Thanks for taking a look.

> > Development done with QEMU model which will be posted shortly.
>
> Per the comment on the cover letter is there a sense that set of
> counters supported in QEMU and this patchset are representative of a
> "common" set even if that is by convention and not specification?Just
> trying to get a sense of how many real world CXL PMU instances this
> might cover.

Good question. Events wise, the driver supports all the Spec defined events
(for the Vendor defined ones they "work" but are not described in this initial
version so you have to know the magic numbers). In discussion with Kan I think
we've established what discoverability will look like but it is a substantial
addition so I was planning that for a follow up series.

Features wise things I expect in hardware that don't 'yet' support include:
1) Implementations without freeze. They require more complex handling of
start / stop (and will never work as well as you can't start sets of
counters with one register right). Easy to see how to do this but
postponed for a follow up set.
2) Free running counters. Chances are we'll see these for vendor defined events
as they are a cheap way of getting support for stuff that is really debug related.
Again, well understood how to do this but adds more complexity to the driver
so postponed for future work.

So after this series merges, I'd expect to see 3 follow-ups to add each of the
above features, probably in the order:

1) Discoverability.
2) Free running counters
3) Implementations without freeze.
(might do last two in one series)

Note that I haven't yet added configurability via command line to the the
QEMU model. The hard coded emulation has a fairly random set of events
and counters meant to hit corner cases (overlapping sets, mixture of
configurable and not) rather than represent a typical real device.

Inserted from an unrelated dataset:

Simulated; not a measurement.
{"formula": "CaF2", "space_group": "Fm-3m", "property": "point defect", "of": {"defect": "S on F's site"}, "method": {"name": "HSE06 supercell at one k-point, with the atoms relaxed from where r²SCAN left them after a search in PBEsol, and corrected for its size, with r²SCAN's changes of energy in a larger supercell of 117 atoms", "program": "VASP 6.6.1, with our DFT code for the band gap and the permittivities, and pydefect 0.10.1 for the correction", "known_error": "Only two deep acceptors' levels were checked, which were 0.06 and 0.13 eV deeper than measured; those tests had no larger supercell and no relaxation in the hybrid."}, "notes": ["The remaining notes are on the crystal's structure and ground state.", "The gap of a halide in r²SCAN is typically 25 to 35% too narrow, by our tests."], "caution": "Some of these results are doubtful; see the notes after them.", "structure": {"cell": {"a": 5.44}, "sites": [["Ca", "4a", 0, 0, 0], ["F", "8c", 0.25, 0.25, 0.25]], "relaxed_in": "r²SCAN", "starting_structure": "a measured one from the Crystallography Open Database"}, "values": {"host_band_gap_eV": 9.45, "stable_charges": [3, 2, 1, 0, -1], "further_charges_may_be_stable": true, "transition_levels": [{"charges": "+3/+2", "above_valence_band_eV": 2.36, "below_conduction_band_eV": 7.09}, {"charges": "+2/+1", "above_valence_band_eV": 2.63, "below_conduction_band_eV": 6.82}, {"charges": "+1/0", "above_valence_band_eV": 3.9, "below_conduction_band_eV": 5.55}, {"charges": "0/-1", "above_valence_band_eV": 4.83, "below_conduction_band_eV": 4.62}], "capture_of_a_carrier": {"charge_before": -1, "captures": "hole", "zero_phonon_line_eV": 4.83, "relaxation_energy_eV": 1.45, "mean_phonon_energy_meV": 46, "huang_rhys_factor": 31.4, "classical_barrier_to_nonradiative_capture_eV": 1.97, "emission_peak_if_radiative_eV": 3.38, "emission_width_at_300_K_eV": 0.72}}, "ground_state": {"method": "r²SCAN", "program": "our DFT code", "energy_above_hull_meV_per_atom": 0, "magnetic_order": "none"}, "notes_on_the_results": {"notes": ["Charges from +3 to −1 were calculated, in a supercell of 60 atoms whose images lie 10.2 Å apart. There, at one mean-value k-point, away from Γ, VASP relaxed 13 defect structures with PBEsol, and then, with r²SCAN, the best at each charge that the defect held. A relaxation stops, often at its first step in the second functional, once it is predicted to gain under 4 meV more in the first or 8 meV in the second, and that gain is counted. One that runs out of steps may have up to 50 meV left. The size correction (after Kumagai and Oba) uses a static permittivity of 7.2.", "VASP then relaxed the perfect cell and five of the defect's structures in HSE06, on the same lattice. The perfect cell's atoms hardly moved. The valence-band top is the perfect cell's highest level, moved by r²SCAN's step from its k-point to the true top, and the gap of 9.4 eV is HSE06's by our DFT code.", "With r²SCAN, VASP also relaxed the states that are stable or nearly so in a larger supercell, of 117 atoms whose images lie 12.8 Å apart, and corrected them likewise. That changed their energies by +0.11 eV at +3, +0.01 eV at +2, −0.01 eV at +1, −0.04 eV at 0 and 0.00 eV at −1. HSE06 wasn't run in that cell, and its energies at those charges are given the same changes. A still larger cell might move a level by up to as much again, either way.", "As the Fermi level rises through the gap, the defect's charge goes from +3 to +2, then +1, then 0, then −1. (+3/+2) lies 2.36 eV above the valence-band top and 7.09 eV below the conduction-band bottom. (+2/+1) lies 2.63 eV above the valence-band top and 6.82 eV below the conduction-band bottom. (+1/0) lies 3.90 eV above the valence-band top and 5.55 eV below the conduction-band bottom. (0/−1) lies 4.83 eV above the valence-band top and 4.62 eV below the conduction-band bottom.", "Counting from the valence-band top, the study from r²SCAN's energies, in the same gap, has (+3/+2) at 2.24 eV; (+2/+1) at 2.59 eV; (+1/0) at 3.64 eV; (0/−1) at 4.83 eV.", "At a charge of −1, it has 4 Ca at 2.51 Å and 6 F at 2.90 to 2.95 Å, where F had 4 Ca at 2.36 Å and 6 F at 2.72 Å. At a charge of 0, with one unpaired electron and 78% of the atoms' spin on one S, it has 4 Ca at 2.60 Å and 6 F at 2.66 to 2.89 Å, where F had 4 Ca at 2.36 Å and 6 F at 2.72 Å. At a charge of +1, it has 6 F at 1.98 to 2.88 Å, where F had 4 Ca at 2.36 Å and 6 F at 2.72 Å, and 2 F atoms have moved 0.7 Å towards the defect's site. At a charge of +2, with one unpaired electron and 70% of the atoms' spin on one S, it has 6 F at 1.84 to 2.86 Å, where F had 4 Ca at 2.36 Å and 6 F at 2.72 Å, and 2 F atoms have moved 0.8 to 1.0 Å towards the defect's site. At a charge of +3, it has 6 F at 1.87 to 2.89 Å, where F had 4 Ca at 2.36 Å and 6 F at 2.72 Å, and 4 F atoms have moved 0.8 to 0.9 Å towards the defect's site.", "The defect's own relaxation in HSE06 gained 0.04 eV at +3, 0.04 eV at +2, 0.02 eV at +1, 0.01 eV at 0 and 0.01 eV at −1.", "At a charge of −1 the defect can capture a hole from the valence-band top, which frees 4.83 eV. The atoms then move, by 2.7 amu^½ Å in mass-weighted distance, and give 1.45 eV to phonons, so the emission peaks at 3.38 eV. Of that relaxation, 0.68 eV is the correction for the cell's size, mostly for the ions' polarisation beyond it. The motion and its forces are only those within the cell. By the forces that set off that motion, the phonons' mean energy is 46 meV, and so the Huang–Rhys factor is 31. That makes the band 0.61 eV wide at half its height in the cold, and 0.72 eV at 300 K. The two states' parabolas cross 2.0 eV up, which is the classical barrier to capture without light. Any error in HSE06's gap passes into these energies. Stiff modes rule the phonons' mean energy, so the Huang–Rhys factor is a lower bound. In our one test, HSE06 put the emission of C in GaN 0.6 eV too low.", "No charge more positive than +3 was calculated, though it may reach one, so a level may be missing. Only the nearest neighbours are listed, so longer bonds may be left out.", "HSE06 often makes so wide a gap too narrow, by a few tenths of an eV or, in the widest, by over 2 eV, so levels may lie further from one edge or both than is given, and one just inside the true gap may be missed.", "The remaining notes are on the crystal's structure and ground state.", "Only estimates put some other structures of this formula higher, so one may still be lower. They rest partly on a stored DFT result in our DFT code's r²SCAN+rVV10, shifted by a fit to the scale of our DFT code's r²SCAN, and partly on a structure that a learned potential relaxed, and DFT didn't."]}, "run_times": {"this_property": ["Our DFT code, r²SCAN single point (3 atoms, 6×6×6 k-mesh): 3 s on 4 vCPUs (AMD EPYC).", "Our DFT code, HSE06 single point with band energies (3 atoms, 5×5×5 k-mesh, bands at 3 k-points): 5 s on 16 vCPUs (AMD EPYC).", "Our DFT code, r²SCAN single point with band energies (3 atoms, 432 k-points, bands at 4 k-points): 3 s on 4 vCPUs (AMD EPYC).", "Our DFT code, r²SCAN DFPT Γ-point phonons, permittivity and Born charges with their ground state (3 atoms, 6×6×6 k-mesh, 6×6×6 k-mesh for the density and further k-points of its own for the field's response): 6 s on 4 vCPUs (AMD EPYC).", "pydefect, finite-size charge corrections, 23 runs: 2 to 4 s each on 4 vCPUs, summing to 55 s.", "Its runs, timed or not, include those on the perfect crystal, and the semilocal search for the defect's structures."]}}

Once that has an interface to specify the CPMU options it'll be easier
to have some 'normal' cases to test and some more insane ones to hit
the corners.

>
> > Reviewed-by: Dave Jiang <dave.jiang@xxxxxxxxx>
> > Signed-off-by: Jonathan Cameron <Jonathan.Cameron@xxxxxxxxxx>
>
> One thing I would have liked to see is a sample perf command line and
> output.

Sure. I'll add one here and consider improving the docs on this.

>
> One concern I have is how usable DPA based perf events is going to be
> for end users. Is there a concept of a synthetic event that can turn
> data gathered from all the devices in an interleave set into HPA
> relative data? Or do you expect that is the responsibility of the perf
> tool to grow that support in userspace?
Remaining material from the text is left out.